Re: Win32::OLE for MS-Word
by perl_seeker (Scribe) on Jun 12, 2003 at 11:22 UTC
    Hello,
    thanks a lot for your reply
    I just tried out your first section of codei.e. use Word
    to save a .doc file as a .txt file
    Here's the code:
    sub save_doc_as_text { my ( $infile, $outfile ) = @_; print "\n$infile"; print "\n$outfile"; require Win32::OLE; my $word = Win32::OLE->new( 'Word.Application', sub {$_[0]->Quit;}); error( "Can't create new instance or Word Reason:$Win32::OLE::LastErro +r" ) unless $word; $word->{visible} = 0; my $doc = $word->{Documents}->Open($infile); error( "Can't open $infile, Reason:$Win32::OLE::LastError" ) unless $d +oc; # wdFormatDocument wdFormatText wdFormatHTML $doc->SaveAs( { FileName => $outfile, FileFormat => $wdFormatText}); + $doc->Close; undef $doc; undef $word;} $inf="ole-word-demo-3.doc"; $outf="ole-word-demo-3.txt"; save_doc_as_text($inf,$outf);
    The file ole-word-demo-3.doc is located in the folder
    in which I've stored the above perl script, and executed
    it.Well no ole-word-demo-3.txt file gets created in that
    folder at all.What could be the problem?

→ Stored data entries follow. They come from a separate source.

Relaxed structures: Cu3SbSe4

One point defect at a time was put into Cu3SbSe4: Cu vacancy; Sb-on-Se antisite; Sb vacancy. The perfect cell has 32 atoms. Its lattice was held, and the atoms relaxed.

Cu3SbSe4 (P-43m), relaxed in r2SCAN+rVV10:
{"group": "P-43m", "cell": {"a": 5.63}, "sites": [["Cu", "3c", 0, 0.5, 0.5], ["Sb", "1a", 0, 0, 0], ["Se", "4e", 0.2672, 0.2672, 0.2672]]}

A neutral Cu vacancy in Cu3SbSe4 (P-43m), 32-atom cell, relaxed in r2SCAN:
{"group": "I-42m", "cell": {"a": 11.317, "c": 11.317}, "sites": [["Cu", "2a", 0, 0, 0], ["Cu", "4c", 0, 0.5, 0], ["Cu", "16j", 0.0051, 0.2486, 0.2527], ["Sb", "8i", 0.2496, 0.7504, 0.5038], ["Se", "8i", 0.1159, 0.1159, 0.8641], ["Se", "8i", 0.1161, 0.1161, 0.3738], ["Se", "16j", 0.1169, 0.3821, 0.6329]]}

A neutral Cu vacancy in Cu3SbSe4 (P-43m), 32-atom cell, relaxed in PBEsol:
{"group": "I-42m", "cell": {"a": 11.23, "c": 11.23}, "sites": [["Cu", "2a", 0, 0, 0], ["Cu", "4c", 0, 0.5, 0], ["Cu", "16j", 0.0056, 0.248, 0.2532], ["Sb", "8i", 0.249, 0.249, 0.4959], ["Se", "8i", 0.1121, 0.1121, 0.3742], ["Se", "8i", 0.1145, 0.1145, 0.8625], ["Se", "16j", 0.1155, 0.3833, 0.6347]]}

A neutral Cu vacancy in Cu3SbSe4 (P-43m), 32-atom cell, relaxed in r2SCAN+rVV10:
{"group": "I-42m", "cell": {"a": 11.26, "c": 11.26}, "sites": [["Cu", "2a", 0, 0, 0], ["Cu", "4c", 0, 0.5, 0], ["Cu", "16j", 0.0054, 0.248, 0.2533], ["Sb", "8i", 0.2492, 0.2492, 0.4961], ["Se", "8i", 0.1141, 0.1141, 0.3756], ["Se", "8i", 0.1158, 0.1158, 0.8639], ["Se", "16j", 0.117, 0.3822, 0.6333]]}

A neutral Sb-on-Se antisite in Cu3SbSe4 (P-43m), 32-atom cell, relaxed in r2SCAN:
{"group": "R3m", "cell": {"a": 16.005, "c": 9.801}, "sites": [["Cu", "9b", 0.0823, 0.1647, 0.6634], ["Cu", "9b", 0.1787, 0.0893, 0.335], ["Cu", "18c", 0.0004, 0.2483, 0.9969], ["Sb", "3a", 0, 0, 0.0046], ["Sb", "3a", 0, 0, 0.2893], ["Sb", "9b", 0.0014, 0.5007, 0.0055], ["Se", "9b", 0.001, 0.5005, 0.2722], ["Se", "9b", 0.0875, 0.1749, 0.9074], ["Se", "9b", 0.1589, 0.0794, 0.5766], ["Se", "18c", 0.0863, 0.4088, 0.9074]]}

A neutral Sb-on-Se antisite in Cu3SbSe4 (P-43m), 32-atom cell, relaxed in PBEsol:
{"group": "R3m", "cell": {"a": 15.882, "c": 9.726}, "sites": [["Cu", "9b", 0.0823, 0.1647, 0.6631], ["Cu", "9b", 0.1803, 0.0901, 0.3354], ["Cu", "18c", 0.0008, 0.2485, 0.9957], ["Sb", "3a", 0, 0, 0.0072], ["Sb", "3a", 0, 0, 0.2952], ["Sb", "9b", 0.0012, 0.5006, 0.0066], ["Se", "9b", 0.001, 0.5005, 0.2762], ["Se", "9b", 0.088, 0.1761, 0.9064], ["Se", "9b", 0.1568, 0.0784, 0.5756], ["Se", "18c", 0.0869, 0.4083, 0.9055]]}

A neutral Sb-on-Se antisite in Cu3SbSe4 (P-43m), 32-atom cell, relaxed in r2SCAN+rVV10:
{"group": "R3m", "cell": {"a": 15.924, "c": 9.751}, "sites": [["Cu", "9b", 0.0823, 0.1646, 0.6632], ["Cu", "9b", 0.1792, 0.0896, 0.3351], ["Cu", "18c", 0.0005, 0.2483, 0.9966], ["Sb", "3a", 0, 0, 0.0053], ["Sb", "3a", 0, 0, 0.2906], ["Sb", "9b", 0.0014, 0.5007, 0.006], ["Se", "9b", 0.0011, 0.5006, 0.2728], ["Se", "9b", 0.0875, 0.175, 0.9071], ["Se", "9b", 0.1588, 0.0794, 0.5767], ["Se", "18c", 0.0863, 0.4088, 0.907]]}

A neutral Sb vacancy in Cu3SbSe4 (P-43m), 32-atom cell, relaxed in r2SCAN:
{"group": "I-43m", "cell": {"a": 11.317}, "sites": [["Cu", "24g", 0.0041, 0.2451, 0.2451], ["Sb", "6b", 0, 0, 0.5], ["Se", "8c", 0.1303, 0.1303, 0.1303], ["Se", "24g", 0.1326, 0.3654, 0.3654]]}

A neutral Sb vacancy in Cu3SbSe4 (P-43m), 32-atom cell, relaxed in PBEsol:
{"group": "I-43m", "cell": {"a": 11.23}, "sites": [["Cu", "24g", 0.003, 0.2451, 0.2451], ["Sb", "6b", 0, 0, 0.5], ["Se", "8c", 0.1294, 0.1294, 0.1294], ["Se", "24g", 0.1339, 0.3635, 0.3635]]}

A neutral Sb vacancy in Cu3SbSe4 (P-43m), 32-atom cell, relaxed in r2SCAN+rVV10:
{"group": "I-43m", "cell": {"a": 11.26}, "sites": [["Cu", "24g", 0.0037, 0.2443, 0.2443], ["Sb", "6b", 0, 0, 0.5], ["Se", "8c", 0.1276, 0.1276, 0.1276], ["Se", "24g", 0.1326, 0.3646, 0.3646]]}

    Also, I'm not sure what paras we need to pass to the
    second subroutine(find and replace)
    Actually I need to save a .doc file as a text file,then
    tokenize the text file and process the words in it in some
    way, then convert the .txt file to .doc again
    Also(please treat this as an ignorant soul asking a silly
    question) is there any remote possibility that a .doc
    file can be made to open in a Tk text widget?
    Thanx and regards
      The file ole-word-demo-3.doc is located in the folder in which I've stored the above perl script, and executed it.Well no ole-word-demo-3.txt file gets created in that folder at all.What could be the problem?

      When I test this out, I get an error message indicating that the ole-word-demo-3.doc file cannot be found. If I hard code the location of the document as:

      $inf="C:\\some_dir\\ole-word-demo-3.doc"; $outf="C:\\some_dir\\ole-word-demo-3.txt";
      then the program works to open the specified .doc file and creates the text file. As for the rest of your task, I hope some other Monk will have some insight.
        Yes! It works now and "ole-word-demo-3.txt" gets created.
        The Word formatting characters also appear as unreadable
        stuff in the .txt file though, I suppose they can be
        stripped off.
        For doing the reverse I guess we need to
        replace "wdFormatText" by "wdFormatDocument" in this
        statement:
        $doc->SaveAs( { FileName => $outfile, FileFormat =>wdFormatText
        However I'm not familiar with the Word constants, so I'm
        not sure about the rest of the statements:(
        What are the other changes we need to make to this code?
        Thanks in advance.